◆ Task item: Look through the data below and report how many lines include "hybrid". Only the number should be given.
· · · · ·
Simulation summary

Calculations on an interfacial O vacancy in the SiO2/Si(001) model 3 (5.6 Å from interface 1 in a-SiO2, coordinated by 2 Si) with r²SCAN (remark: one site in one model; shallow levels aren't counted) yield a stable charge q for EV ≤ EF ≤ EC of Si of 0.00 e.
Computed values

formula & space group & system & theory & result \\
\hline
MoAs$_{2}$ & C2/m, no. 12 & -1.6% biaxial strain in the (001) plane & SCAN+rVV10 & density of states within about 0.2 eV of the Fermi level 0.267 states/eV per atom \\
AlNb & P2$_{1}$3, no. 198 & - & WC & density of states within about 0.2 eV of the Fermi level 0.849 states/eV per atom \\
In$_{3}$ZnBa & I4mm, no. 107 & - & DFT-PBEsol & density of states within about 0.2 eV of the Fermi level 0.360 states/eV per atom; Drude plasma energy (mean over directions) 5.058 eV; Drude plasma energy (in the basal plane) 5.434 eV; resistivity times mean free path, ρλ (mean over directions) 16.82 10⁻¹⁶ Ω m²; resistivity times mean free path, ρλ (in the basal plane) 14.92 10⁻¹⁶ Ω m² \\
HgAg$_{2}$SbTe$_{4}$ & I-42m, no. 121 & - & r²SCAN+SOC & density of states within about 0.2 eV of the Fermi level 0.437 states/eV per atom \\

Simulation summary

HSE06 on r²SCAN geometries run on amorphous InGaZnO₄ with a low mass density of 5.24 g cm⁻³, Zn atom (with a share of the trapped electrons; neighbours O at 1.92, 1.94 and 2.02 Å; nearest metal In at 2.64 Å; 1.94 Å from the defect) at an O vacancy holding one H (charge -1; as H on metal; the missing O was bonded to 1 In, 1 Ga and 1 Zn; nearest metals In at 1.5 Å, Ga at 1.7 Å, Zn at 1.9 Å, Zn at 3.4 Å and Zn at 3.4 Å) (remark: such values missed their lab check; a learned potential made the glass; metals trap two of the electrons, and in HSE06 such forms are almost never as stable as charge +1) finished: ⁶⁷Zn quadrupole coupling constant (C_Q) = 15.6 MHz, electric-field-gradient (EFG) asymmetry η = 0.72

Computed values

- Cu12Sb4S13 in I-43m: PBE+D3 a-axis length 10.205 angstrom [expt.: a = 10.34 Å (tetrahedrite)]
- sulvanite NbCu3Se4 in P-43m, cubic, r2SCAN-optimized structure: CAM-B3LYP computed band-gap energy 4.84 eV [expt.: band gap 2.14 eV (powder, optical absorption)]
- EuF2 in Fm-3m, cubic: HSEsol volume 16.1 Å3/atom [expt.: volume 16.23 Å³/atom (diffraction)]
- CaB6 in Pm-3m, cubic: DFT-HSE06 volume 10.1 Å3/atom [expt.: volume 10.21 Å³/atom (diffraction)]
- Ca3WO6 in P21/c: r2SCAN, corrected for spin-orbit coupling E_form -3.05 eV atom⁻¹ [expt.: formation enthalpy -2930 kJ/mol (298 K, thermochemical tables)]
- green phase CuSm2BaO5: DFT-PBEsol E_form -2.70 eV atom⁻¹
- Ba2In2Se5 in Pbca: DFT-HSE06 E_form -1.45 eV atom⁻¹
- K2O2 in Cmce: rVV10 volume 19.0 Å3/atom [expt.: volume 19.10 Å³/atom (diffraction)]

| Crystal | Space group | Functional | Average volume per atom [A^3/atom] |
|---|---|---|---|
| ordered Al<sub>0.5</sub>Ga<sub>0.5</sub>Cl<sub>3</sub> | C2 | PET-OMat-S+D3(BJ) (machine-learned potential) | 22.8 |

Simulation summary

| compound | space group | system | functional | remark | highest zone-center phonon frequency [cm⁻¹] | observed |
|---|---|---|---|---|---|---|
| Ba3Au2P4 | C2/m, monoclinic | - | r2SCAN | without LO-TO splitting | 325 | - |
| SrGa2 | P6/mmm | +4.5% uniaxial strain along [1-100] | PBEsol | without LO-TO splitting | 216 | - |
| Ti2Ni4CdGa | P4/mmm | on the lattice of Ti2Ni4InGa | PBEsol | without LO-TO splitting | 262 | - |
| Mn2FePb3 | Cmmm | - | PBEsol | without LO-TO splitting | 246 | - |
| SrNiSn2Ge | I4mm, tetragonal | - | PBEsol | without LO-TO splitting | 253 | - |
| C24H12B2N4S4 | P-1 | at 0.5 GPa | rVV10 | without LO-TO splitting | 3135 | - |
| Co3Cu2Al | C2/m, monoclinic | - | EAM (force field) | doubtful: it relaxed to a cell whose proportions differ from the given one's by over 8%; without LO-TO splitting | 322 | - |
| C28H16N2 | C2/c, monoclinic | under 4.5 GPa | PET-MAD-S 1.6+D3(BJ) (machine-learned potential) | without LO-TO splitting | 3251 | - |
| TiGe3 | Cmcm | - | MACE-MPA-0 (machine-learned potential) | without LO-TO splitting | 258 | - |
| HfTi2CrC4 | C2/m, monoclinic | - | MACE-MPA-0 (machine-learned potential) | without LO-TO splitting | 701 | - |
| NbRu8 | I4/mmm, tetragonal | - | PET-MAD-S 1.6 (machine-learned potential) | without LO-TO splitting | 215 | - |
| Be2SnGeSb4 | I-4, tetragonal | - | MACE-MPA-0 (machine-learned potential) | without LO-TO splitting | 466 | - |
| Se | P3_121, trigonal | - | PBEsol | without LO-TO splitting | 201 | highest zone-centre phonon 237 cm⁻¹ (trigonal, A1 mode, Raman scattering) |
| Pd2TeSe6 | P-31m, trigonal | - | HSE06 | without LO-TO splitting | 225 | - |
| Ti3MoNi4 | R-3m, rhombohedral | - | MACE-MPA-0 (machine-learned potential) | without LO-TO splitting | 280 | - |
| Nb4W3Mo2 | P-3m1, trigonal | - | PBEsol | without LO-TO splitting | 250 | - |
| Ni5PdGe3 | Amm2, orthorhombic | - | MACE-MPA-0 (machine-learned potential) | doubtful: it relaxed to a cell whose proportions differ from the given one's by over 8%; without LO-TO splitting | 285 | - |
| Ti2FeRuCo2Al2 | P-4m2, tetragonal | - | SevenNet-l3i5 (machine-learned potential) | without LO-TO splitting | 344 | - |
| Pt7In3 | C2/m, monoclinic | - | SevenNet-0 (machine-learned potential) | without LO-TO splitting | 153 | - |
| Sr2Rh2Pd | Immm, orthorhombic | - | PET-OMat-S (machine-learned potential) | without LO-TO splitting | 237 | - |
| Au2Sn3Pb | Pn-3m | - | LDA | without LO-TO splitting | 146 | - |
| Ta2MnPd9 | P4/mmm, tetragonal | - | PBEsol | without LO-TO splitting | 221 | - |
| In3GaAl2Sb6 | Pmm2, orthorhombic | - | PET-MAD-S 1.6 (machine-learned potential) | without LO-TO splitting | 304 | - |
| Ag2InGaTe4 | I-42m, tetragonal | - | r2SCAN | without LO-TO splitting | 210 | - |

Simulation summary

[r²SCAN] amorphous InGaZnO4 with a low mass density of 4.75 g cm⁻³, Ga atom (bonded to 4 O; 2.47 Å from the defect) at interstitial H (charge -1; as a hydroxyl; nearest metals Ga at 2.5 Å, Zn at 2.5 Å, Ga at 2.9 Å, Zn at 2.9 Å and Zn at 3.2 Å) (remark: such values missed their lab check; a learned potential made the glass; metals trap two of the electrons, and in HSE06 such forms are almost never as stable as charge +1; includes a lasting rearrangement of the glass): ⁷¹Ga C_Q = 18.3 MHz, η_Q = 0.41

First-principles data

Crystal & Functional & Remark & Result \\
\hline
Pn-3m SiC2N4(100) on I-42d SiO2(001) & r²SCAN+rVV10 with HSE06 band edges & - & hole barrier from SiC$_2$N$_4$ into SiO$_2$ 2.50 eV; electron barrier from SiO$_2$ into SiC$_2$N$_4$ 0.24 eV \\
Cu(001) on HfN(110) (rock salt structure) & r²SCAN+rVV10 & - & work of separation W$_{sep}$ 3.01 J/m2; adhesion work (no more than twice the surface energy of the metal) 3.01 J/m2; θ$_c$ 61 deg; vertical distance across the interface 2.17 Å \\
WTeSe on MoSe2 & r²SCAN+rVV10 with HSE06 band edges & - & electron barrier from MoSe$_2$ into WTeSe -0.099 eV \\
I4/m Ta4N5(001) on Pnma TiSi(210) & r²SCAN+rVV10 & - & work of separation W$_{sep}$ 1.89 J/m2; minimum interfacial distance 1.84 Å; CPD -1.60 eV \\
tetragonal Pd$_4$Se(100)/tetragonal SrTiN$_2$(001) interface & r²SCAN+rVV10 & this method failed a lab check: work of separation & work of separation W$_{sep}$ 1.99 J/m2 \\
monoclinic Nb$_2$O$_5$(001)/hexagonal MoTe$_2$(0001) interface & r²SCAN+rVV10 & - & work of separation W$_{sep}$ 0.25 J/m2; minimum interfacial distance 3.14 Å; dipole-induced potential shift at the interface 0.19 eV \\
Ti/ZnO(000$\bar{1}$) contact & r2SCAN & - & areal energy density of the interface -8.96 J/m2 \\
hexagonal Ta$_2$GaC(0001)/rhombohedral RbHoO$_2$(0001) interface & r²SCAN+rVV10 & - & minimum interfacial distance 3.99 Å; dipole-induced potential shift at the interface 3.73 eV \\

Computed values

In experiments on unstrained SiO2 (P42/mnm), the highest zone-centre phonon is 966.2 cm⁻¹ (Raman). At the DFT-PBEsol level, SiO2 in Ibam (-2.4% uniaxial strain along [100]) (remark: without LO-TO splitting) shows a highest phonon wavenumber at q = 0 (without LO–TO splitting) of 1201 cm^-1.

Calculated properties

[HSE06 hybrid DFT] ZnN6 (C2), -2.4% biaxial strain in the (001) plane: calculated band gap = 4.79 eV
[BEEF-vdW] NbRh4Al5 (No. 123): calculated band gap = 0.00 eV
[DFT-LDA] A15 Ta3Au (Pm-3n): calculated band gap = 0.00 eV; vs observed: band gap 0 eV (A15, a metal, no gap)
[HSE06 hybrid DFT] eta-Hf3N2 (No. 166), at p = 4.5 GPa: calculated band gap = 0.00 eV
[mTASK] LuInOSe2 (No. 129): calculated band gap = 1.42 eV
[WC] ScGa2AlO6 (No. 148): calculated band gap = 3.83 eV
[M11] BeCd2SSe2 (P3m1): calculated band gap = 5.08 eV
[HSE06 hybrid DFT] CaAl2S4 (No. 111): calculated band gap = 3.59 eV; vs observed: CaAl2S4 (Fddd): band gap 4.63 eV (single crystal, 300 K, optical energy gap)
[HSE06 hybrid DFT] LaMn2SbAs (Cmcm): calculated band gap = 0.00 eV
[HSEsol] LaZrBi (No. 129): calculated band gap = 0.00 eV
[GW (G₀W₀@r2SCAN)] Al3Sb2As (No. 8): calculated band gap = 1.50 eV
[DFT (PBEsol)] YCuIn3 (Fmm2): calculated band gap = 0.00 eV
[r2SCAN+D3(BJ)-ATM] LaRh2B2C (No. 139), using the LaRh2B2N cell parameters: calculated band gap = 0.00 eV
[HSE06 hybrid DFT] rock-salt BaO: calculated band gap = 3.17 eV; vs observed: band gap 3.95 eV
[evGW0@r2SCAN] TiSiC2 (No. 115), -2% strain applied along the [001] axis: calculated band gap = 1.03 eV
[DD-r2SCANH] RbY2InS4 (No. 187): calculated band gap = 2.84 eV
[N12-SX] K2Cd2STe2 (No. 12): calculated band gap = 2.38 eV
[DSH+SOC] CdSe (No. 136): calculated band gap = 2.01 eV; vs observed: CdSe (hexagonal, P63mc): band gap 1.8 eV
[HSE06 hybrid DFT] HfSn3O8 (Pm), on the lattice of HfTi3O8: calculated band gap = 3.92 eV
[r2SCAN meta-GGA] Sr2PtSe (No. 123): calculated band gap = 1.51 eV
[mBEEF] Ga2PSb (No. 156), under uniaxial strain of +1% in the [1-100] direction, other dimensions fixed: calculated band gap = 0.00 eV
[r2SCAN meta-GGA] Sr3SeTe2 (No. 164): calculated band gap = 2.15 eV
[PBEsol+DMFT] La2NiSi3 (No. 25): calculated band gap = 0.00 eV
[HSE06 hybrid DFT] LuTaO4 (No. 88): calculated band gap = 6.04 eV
· · · · ·
◆ Solution for this task: 7